__TASK TO CARRY OUT__:
For the entries below, the result should be an exact transcription of the lines from the one with "- InGeO3 (space" up to and including the one with "- CdIn15P8As6Sb2 (space", and only those.

--------------------------------

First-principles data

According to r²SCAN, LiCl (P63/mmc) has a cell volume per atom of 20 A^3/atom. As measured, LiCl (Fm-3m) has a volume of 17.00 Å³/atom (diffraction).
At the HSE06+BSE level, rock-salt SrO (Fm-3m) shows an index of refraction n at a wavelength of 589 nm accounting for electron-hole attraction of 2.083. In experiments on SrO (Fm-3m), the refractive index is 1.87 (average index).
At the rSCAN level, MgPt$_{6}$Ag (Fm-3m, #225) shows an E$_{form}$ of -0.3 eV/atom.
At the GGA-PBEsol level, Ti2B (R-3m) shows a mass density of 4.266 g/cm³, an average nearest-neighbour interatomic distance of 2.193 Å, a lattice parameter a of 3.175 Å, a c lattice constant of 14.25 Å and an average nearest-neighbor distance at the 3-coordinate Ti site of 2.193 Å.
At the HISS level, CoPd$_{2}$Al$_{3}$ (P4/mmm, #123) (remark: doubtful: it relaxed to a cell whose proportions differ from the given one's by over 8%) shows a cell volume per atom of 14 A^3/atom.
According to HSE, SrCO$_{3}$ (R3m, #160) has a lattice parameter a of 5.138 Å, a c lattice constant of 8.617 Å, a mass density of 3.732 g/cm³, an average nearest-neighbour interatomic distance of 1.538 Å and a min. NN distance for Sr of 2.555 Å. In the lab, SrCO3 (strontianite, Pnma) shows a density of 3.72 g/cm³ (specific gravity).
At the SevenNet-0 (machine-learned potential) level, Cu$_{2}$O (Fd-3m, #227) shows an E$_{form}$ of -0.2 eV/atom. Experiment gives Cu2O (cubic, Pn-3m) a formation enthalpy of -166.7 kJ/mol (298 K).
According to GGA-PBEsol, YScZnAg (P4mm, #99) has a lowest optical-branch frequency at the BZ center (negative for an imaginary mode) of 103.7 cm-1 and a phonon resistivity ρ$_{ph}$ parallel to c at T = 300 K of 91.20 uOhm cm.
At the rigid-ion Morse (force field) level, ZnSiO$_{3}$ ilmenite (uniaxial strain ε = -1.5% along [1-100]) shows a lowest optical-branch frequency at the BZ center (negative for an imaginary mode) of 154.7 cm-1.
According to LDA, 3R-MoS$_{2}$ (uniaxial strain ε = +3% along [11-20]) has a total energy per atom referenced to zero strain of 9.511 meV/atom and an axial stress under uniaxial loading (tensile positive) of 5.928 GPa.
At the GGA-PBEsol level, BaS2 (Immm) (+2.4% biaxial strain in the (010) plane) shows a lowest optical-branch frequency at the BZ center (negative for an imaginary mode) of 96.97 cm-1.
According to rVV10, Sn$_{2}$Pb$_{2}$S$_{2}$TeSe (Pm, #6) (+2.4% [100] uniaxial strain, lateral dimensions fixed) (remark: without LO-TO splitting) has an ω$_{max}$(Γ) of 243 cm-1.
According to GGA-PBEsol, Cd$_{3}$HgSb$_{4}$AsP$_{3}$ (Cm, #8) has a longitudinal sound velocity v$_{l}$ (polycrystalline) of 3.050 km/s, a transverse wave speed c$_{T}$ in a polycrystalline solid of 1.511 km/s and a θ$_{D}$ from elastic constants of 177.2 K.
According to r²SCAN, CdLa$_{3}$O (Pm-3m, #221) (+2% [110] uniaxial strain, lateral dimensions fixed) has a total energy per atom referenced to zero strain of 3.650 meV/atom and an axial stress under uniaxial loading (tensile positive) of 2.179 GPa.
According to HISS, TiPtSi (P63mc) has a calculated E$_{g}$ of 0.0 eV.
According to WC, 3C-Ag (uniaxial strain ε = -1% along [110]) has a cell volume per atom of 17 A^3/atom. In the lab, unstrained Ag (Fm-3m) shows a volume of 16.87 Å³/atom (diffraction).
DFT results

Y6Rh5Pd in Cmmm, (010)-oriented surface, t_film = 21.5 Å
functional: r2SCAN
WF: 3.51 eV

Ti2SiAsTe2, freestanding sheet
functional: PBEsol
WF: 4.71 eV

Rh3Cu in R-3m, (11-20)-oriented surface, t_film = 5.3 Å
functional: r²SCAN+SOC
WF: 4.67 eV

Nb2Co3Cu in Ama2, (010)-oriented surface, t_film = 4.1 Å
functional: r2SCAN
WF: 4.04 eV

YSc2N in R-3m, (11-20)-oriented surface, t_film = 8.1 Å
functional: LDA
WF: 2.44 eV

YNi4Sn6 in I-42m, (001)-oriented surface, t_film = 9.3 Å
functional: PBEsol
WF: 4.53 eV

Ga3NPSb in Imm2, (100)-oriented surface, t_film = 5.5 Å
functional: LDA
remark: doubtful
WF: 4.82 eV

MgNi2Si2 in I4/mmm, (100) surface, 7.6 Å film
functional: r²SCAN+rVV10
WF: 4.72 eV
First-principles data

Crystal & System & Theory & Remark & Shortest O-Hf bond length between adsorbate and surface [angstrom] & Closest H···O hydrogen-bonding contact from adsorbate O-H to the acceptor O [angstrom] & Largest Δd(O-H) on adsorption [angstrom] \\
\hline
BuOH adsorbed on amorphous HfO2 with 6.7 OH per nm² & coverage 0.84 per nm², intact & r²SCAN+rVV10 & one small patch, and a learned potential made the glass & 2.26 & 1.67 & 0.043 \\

--------------------------------

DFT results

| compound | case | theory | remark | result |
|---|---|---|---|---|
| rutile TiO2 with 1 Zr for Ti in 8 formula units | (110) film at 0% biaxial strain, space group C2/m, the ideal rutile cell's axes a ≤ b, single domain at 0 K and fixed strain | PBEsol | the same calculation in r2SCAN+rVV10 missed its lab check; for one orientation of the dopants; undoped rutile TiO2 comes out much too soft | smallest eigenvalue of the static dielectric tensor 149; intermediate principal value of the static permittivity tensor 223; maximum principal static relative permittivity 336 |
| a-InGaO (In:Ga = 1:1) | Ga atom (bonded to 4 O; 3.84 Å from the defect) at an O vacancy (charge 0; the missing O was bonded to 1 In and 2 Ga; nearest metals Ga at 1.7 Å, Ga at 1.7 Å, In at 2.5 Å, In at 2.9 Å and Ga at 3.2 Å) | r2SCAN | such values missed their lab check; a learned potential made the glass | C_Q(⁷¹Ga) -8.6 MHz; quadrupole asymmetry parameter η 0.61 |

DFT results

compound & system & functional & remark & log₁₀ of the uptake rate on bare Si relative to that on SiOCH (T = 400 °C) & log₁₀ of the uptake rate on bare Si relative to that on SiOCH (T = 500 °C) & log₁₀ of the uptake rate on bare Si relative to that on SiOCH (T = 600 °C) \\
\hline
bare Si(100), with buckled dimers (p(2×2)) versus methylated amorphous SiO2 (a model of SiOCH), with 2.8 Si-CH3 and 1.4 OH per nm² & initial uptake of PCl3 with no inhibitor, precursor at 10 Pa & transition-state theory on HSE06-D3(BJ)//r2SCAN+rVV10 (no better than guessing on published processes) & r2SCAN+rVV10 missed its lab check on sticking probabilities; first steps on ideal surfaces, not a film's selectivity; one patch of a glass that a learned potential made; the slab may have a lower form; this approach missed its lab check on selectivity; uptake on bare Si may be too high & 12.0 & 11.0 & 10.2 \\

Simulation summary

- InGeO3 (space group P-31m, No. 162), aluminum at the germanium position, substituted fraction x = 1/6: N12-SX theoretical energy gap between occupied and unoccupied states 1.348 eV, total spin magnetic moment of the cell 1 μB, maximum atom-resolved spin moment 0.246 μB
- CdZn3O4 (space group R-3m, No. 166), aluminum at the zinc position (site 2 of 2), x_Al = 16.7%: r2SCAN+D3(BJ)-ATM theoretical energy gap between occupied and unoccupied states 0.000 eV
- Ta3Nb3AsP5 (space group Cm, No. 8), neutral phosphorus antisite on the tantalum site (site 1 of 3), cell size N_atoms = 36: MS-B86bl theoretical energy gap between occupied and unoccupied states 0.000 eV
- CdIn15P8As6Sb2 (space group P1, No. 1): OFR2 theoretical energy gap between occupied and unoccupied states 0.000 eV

--------------------------------

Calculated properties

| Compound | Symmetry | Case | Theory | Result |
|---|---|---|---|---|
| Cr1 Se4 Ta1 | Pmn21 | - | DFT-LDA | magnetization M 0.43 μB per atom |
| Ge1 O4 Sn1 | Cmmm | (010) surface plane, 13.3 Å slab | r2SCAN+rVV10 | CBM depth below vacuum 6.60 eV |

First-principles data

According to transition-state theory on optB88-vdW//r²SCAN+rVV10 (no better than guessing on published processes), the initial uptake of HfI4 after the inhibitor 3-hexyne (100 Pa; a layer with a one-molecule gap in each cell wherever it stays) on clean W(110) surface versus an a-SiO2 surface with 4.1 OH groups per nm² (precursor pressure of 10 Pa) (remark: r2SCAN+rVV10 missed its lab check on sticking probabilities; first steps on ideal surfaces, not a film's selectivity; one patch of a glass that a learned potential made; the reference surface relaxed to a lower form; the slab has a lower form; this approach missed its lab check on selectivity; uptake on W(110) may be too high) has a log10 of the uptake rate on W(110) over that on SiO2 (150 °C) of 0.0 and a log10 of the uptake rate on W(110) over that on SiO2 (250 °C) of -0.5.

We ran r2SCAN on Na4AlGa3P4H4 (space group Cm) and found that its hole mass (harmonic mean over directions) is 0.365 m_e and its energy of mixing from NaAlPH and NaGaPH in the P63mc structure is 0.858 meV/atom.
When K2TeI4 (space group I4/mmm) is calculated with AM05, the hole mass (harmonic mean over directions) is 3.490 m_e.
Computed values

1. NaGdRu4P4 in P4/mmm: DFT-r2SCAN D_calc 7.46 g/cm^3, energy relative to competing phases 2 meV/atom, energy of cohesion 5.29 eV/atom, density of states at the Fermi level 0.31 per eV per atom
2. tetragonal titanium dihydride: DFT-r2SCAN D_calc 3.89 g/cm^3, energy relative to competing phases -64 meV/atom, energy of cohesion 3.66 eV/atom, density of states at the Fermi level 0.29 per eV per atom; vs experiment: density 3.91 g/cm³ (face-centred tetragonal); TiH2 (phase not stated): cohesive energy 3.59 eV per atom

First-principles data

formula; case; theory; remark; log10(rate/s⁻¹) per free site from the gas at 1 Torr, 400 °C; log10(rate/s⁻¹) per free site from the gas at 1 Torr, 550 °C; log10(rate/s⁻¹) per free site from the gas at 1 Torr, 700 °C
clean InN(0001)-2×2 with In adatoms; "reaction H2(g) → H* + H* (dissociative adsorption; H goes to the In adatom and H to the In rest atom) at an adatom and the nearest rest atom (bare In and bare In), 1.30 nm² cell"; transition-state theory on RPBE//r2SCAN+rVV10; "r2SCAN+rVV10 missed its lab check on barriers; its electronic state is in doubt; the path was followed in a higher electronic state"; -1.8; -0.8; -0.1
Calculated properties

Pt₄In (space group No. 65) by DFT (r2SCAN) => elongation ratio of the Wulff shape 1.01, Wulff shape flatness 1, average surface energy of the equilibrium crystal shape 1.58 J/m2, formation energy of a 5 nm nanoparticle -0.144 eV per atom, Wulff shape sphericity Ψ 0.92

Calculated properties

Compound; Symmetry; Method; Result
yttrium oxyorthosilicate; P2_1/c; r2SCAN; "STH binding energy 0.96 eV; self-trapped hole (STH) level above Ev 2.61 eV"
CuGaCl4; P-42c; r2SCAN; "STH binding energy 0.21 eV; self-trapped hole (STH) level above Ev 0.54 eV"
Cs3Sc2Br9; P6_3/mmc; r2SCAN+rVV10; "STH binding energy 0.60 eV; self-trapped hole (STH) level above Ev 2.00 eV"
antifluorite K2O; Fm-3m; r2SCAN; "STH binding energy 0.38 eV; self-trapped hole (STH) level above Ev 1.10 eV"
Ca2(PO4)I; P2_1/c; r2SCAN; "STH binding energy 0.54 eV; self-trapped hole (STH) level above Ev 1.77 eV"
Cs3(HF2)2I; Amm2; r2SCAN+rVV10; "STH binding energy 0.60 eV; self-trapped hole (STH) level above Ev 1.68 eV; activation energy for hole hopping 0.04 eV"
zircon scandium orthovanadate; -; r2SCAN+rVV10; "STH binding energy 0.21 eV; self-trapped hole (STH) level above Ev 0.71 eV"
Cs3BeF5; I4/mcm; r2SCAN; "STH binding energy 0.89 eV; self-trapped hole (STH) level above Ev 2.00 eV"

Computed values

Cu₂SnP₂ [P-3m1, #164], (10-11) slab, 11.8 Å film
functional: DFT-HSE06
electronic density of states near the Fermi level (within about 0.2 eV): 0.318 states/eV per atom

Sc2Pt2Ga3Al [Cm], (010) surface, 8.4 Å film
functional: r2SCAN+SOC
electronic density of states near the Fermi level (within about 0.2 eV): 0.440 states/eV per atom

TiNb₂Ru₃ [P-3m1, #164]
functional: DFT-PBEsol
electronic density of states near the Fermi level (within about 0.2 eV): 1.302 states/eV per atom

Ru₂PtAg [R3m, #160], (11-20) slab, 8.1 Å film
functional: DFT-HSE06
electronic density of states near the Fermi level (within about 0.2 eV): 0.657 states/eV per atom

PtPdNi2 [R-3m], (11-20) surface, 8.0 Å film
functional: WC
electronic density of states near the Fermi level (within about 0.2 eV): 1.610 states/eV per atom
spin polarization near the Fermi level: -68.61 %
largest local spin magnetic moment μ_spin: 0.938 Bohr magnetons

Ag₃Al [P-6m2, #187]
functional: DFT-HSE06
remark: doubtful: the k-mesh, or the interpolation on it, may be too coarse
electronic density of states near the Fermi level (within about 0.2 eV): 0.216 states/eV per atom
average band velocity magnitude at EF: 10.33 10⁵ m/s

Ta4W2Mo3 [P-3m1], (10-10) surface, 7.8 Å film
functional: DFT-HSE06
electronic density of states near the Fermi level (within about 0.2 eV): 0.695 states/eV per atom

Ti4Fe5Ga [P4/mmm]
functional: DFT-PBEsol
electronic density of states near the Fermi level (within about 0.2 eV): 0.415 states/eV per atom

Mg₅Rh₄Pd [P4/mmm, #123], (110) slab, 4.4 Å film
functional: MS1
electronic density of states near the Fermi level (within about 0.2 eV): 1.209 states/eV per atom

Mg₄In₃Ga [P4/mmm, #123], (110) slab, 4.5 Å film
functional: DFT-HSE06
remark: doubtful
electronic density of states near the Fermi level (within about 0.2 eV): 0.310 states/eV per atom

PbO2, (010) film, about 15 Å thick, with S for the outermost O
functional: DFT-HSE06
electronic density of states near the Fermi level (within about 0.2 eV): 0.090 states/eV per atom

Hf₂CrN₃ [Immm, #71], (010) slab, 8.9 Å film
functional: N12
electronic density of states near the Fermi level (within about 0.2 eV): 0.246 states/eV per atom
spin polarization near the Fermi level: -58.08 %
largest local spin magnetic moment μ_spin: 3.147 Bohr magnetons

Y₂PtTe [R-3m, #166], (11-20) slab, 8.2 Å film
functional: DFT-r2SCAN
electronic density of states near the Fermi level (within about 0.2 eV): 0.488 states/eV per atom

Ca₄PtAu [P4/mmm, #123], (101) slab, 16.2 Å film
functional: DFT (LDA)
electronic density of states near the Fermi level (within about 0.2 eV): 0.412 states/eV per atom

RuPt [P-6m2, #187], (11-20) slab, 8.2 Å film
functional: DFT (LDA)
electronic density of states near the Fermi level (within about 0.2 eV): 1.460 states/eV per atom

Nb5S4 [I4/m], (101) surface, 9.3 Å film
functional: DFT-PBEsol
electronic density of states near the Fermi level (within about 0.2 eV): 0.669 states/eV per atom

--------------------------------

__EXPECTED ANSWER__:
- InGeO3 (space group P-31m, No. 162), aluminum at the germanium position, substituted fraction x = 1/6: N12-SX theoretical energy gap between occupied and unoccupied states 1.348 eV, total spin magnetic moment of the cell 1 μB, maximum atom-resolved spin moment 0.246 μB
- CdZn3O4 (space group R-3m, No. 166), aluminum at the zinc position (site 2 of 2), x_Al = 16.7%: r2SCAN+D3(BJ)-ATM theoretical energy gap between occupied and unoccupied states 0.000 eV
- Ta3Nb3AsP5 (space group Cm, No. 8), neutral phosphorus antisite on the tantalum site (site 1 of 3), cell size N_atoms = 36: MS-B86bl theoretical energy gap between occupied and unoccupied states 0.000 eV
- CdIn15P8As6Sb2 (space group P1, No. 1): OFR2 theoretical energy gap between occupied and unoccupied states 0.000 eV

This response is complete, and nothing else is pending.